A number of abolitionists lived in Central New York and the Finger Lakes region close to Canada. Syracuse became an active center for the abolitionist movement and the underground railroad due in large part to the influence of Gerrit Smith and a group allied with him, mostly associated with the Unitarian Church and their pastor, Reverend Samuel May in Syracuse, as well as Quakers in nearby Skaneateles, supported by abolitionists in many other religious congregations. Other prominent abolitionists from the area were Frederick Douglass, Millard Fillmore, Matilda Joslyn Gage, John W. Jones, William Marks and Harriet Tubman.
Arrest and rescue
In October of 1851, the anti-slavery Liberty Party was holding its state convention in the city.

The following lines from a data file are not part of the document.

DFT results

Within PET-OMat-S (machine-learned potential), CsPbCO<sub>3</sub>F in P-6m2 (+1.5% biaxial strain in the (0001) plane) is found to have a lowest ω<sub>opt</sub>(Γ) (< 0 if imaginary) of -34.29 cm⁻¹.
Ta<sub>2</sub>TiIr in Fm-3m was studied in r²SCAN, where its lowest ω<sub>opt</sub>(Γ) (< 0 if imaginary) equals 150.4 cm⁻¹.
Li<sub>2</sub>TlSbBr<sub>6</sub> in R-3 was studied in HSE, where its lowest ω<sub>opt</sub>(Γ) (< 0 if imaginary) equals 27.29 cm⁻¹.
Within GGA-PBEsol, CdZn<sub>6</sub>S<sub>7</sub> in R3m is found to have a lowest ω<sub>opt</sub>(Γ) (< 0 if imaginary) of 31.86 cm⁻¹, an average electronic part of the relative permittivity of 6.173, a mean κ<sub>lat</sub> (T = 300 K) of 13.63 W m-1 K-1, a κ<sub>lat</sub> ⊥ c at 300 K of 15.40 W m-1 K-1, a lattice thermal conductivity parallel to c (300 K) of 10.11 W m-1 K-1 and a κ<sub>l</sub>,avg (300 K, no isotope scattering) of 14.72 W m-1 K-1.
Within GGA-PBEsol, Rb<sub>2</sub>KTlCl<sub>4</sub> in P2/m is found to have a lowest ω<sub>opt</sub>(Γ) (< 0 if imaginary) of 37.02 cm⁻¹, an average electronic part of the relative permittivity of 2.811 and a n<sub>avg</sub> (long-wavelength limit, mean over directions) of 1.677.
Within PET-OMat-S (machine-learned potential), Ca<sub>4</sub>La<sub>4</sub>IrRu in I4/mmm (+1% biaxial strain in the (001) plane) is found to have a lowest ω<sub>opt</sub>(Γ) (< 0 if imaginary) of -34.30 cm⁻¹.
Within GGA-PBEsol, MgRhZn in Amm2 (+3% biaxial strain in the (100) plane) is found to have a lowest ω<sub>opt</sub>(Γ) (< 0 if imaginary) of 87.56 cm⁻¹.
Within r2SCAN+D3(BJ), K<sub>3</sub>CuO<sub>2</sub> in Ibam is found to have a lowest ω<sub>opt</sub>(Γ) (< 0 if imaginary) of 36.21 cm⁻¹, an average electronic part of the relative permittivity of 3.337 and a n<sub>avg</sub> (long-wavelength limit, mean over directions) of 1.827.
Within r²SCAN, TaNb<sub>5</sub>Fe<sub>2</sub> in I4/mmm is found to have a lowest ω<sub>opt</sub>(Γ) (< 0 if imaginary) of 131.6 cm⁻¹.
Within GGA-PBEsol, Ba<sub>4</sub>AsP in P4/mmm is found to have a lowest ω<sub>opt</sub>(Γ) (< 0 if imaginary) of 40.11 cm⁻¹, a basal-plane ρ<sub>e</sub>-ph at 300 K of 72.02 uOhm cm, a phonon-limited electrical resistivity ρ<sub>c</sub> at 300 K of 74.65 uOhm cm, a λ of 0.406 and an electron mean free path at 300 K of 3.882 nm.
CoRh<sub>2</sub>Pd in I-4m2 was studied in SevenNet-l3i5 (machine-learned potential), where its lowest ω<sub>opt</sub>(Γ) (< 0 if imaginary) equals 85.91 cm⁻¹.
In<sub>4</sub>As<sub>3</sub>Bi in P-43m was studied in MACE-MPA-0 (machine-learned potential), where its lowest ω<sub>opt</sub>(Γ) (< 0 if imaginary) equals 42.40 cm⁻¹.
Within GGA-PBEsol, LiAgSc<sub>2</sub>Se<sub>3</sub>Te in P1 is found to have a lowest ω<sub>opt</sub>(Γ) (< 0 if imaginary) of 31.37 cm⁻¹, an average electronic part of the relative permittivity of 6.750 and a n<sub>avg</sub> (long-wavelength limit, mean over directions) of 2.598.
Within GGA-PBEsol, Ag<sub>2</sub>Sc<sub>2</sub>S<sub>3</sub>Se in C2 (-1% biaxial strain in the (001) plane) is found to have a lowest ω<sub>opt</sub>(Γ) (< 0 if imaginary) of 12.83 cm⁻¹, an average electronic part of the relative permittivity of 7.177 and a n<sub>avg</sub> (long-wavelength limit, mean over directions) of 2.679.
Within PBEsol+D3, In<sub>4</sub>P<sub>2</sub>BiSb in P-4m2 is found to have a lowest ω<sub>opt</sub>(Γ) (< 0 if imaginary) of 23.94 cm⁻¹.
MnNb2O6 in C2/m was studied in CHGNet 0.3.0 (machine-learned potential), where its lowest ω<sub>opt</sub>(Γ) (< 0 if imaginary) equals -68.40 cm⁻¹.
MgCd<sub>3</sub>Te<sub>4</sub> in Pmm2 (+2.4% shear strain between [001] and [010]) was studied in HSE, where its lowest ω<sub>opt</sub>(Γ) (< 0 if imaginary) equals 35.22 cm⁻¹.
V<sub>2</sub>Re in P-3m1 was studied in PET-MAD-S 1.6 (machine-learned potential), where its lowest ω<sub>opt</sub>(Γ) (< 0 if imaginary) equals 192.4 cm⁻¹.
Within SevenNet-0 (machine-learned potential), Pb<sub>2</sub>IrO<sub>3</sub> in Immm is found to have a lowest ω<sub>opt</sub>(Γ) (< 0 if imaginary) of -68.32 cm⁻¹.
Within r²SCAN, V5Pd in Cmmm (at 1.5 GPa) is found to have a lowest ω<sub>opt</sub>(Γ) (< 0 if imaginary) of 145.6 cm⁻¹.
Within r²SCAN, NaICl in P1 is found to have a lowest ω<sub>opt</sub>(Γ) (< 0 if imaginary) of 21.39 cm⁻¹, an average electronic part of the relative permittivity of 3.341 and a n<sub>avg</sub> (long-wavelength limit, mean over directions) of 1.828.
AuPd3In2 in Amm2 was studied in GGA-PBEsol, where its lowest ω<sub>opt</sub>(Γ) (< 0 if imaginary) equals 44.06 cm⁻¹, its λ equals 0.244 and its electron mean free path at 300 K equals 15.22 nm.
Within r²SCAN, Sc2TiPt3 in Immm is found to have a lowest ω<sub>opt</sub>(Γ) (< 0 if imaginary) of 65.45 cm⁻¹.
AsAt<sub>3</sub> in R-3 (at 3 GPa) was studied in r2SCAN+D3(BJ), where its lowest ω<sub>opt</sub>(Γ) (< 0 if imaginary) equals 39.01 cm⁻¹.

Earlier that year, Secretary of State Daniel Webster had warned that the law would be enforced even "here in Syracuse in the midst of the next Anti-Slavery Convention."
On October 1, William "Jerry" Henry was arrested in Syracuse under the Fugitive Slave Law. The arrest was considered a message that the locally unpopular law would be seriously enforced by federal authorities.
When word of the arrest spread, several hundred abolitionists, including Charles Augustus Wheaton, broke into the city jail and freed him. The event came to be widely known as the Jerry Rescue. Henry was hidden in Syracuse for several days, then was taken first to the Orson Ames House in Mexico, New York, and then to Oswego, where he crossed Lake Ontario into Canada.
Congregationalist minister Samuel Ringgold Ward had to himself flee to Canada to escape persecution for his participation.
Trial
The trial took place that same day in the Townsend Building in Clinton Square, Syracuse, in the second floor office of the U.S. Commissioner Sabine, who tried the case. It was his first trial. Jerry had escaped during the afternoon session, and Sabine's office was wrecked.
A total of 13 of the rescuers were tried for their actions, but only one, Enoch Reed, a black man, was convicted. The suspects were bailed out by a number of people, including U.S. Senator and former governor of New York William H. Seward. Nine others, including Reverend Jermain Wesley Loguen, himself a fugitive slave, were charged, but fled to Canada.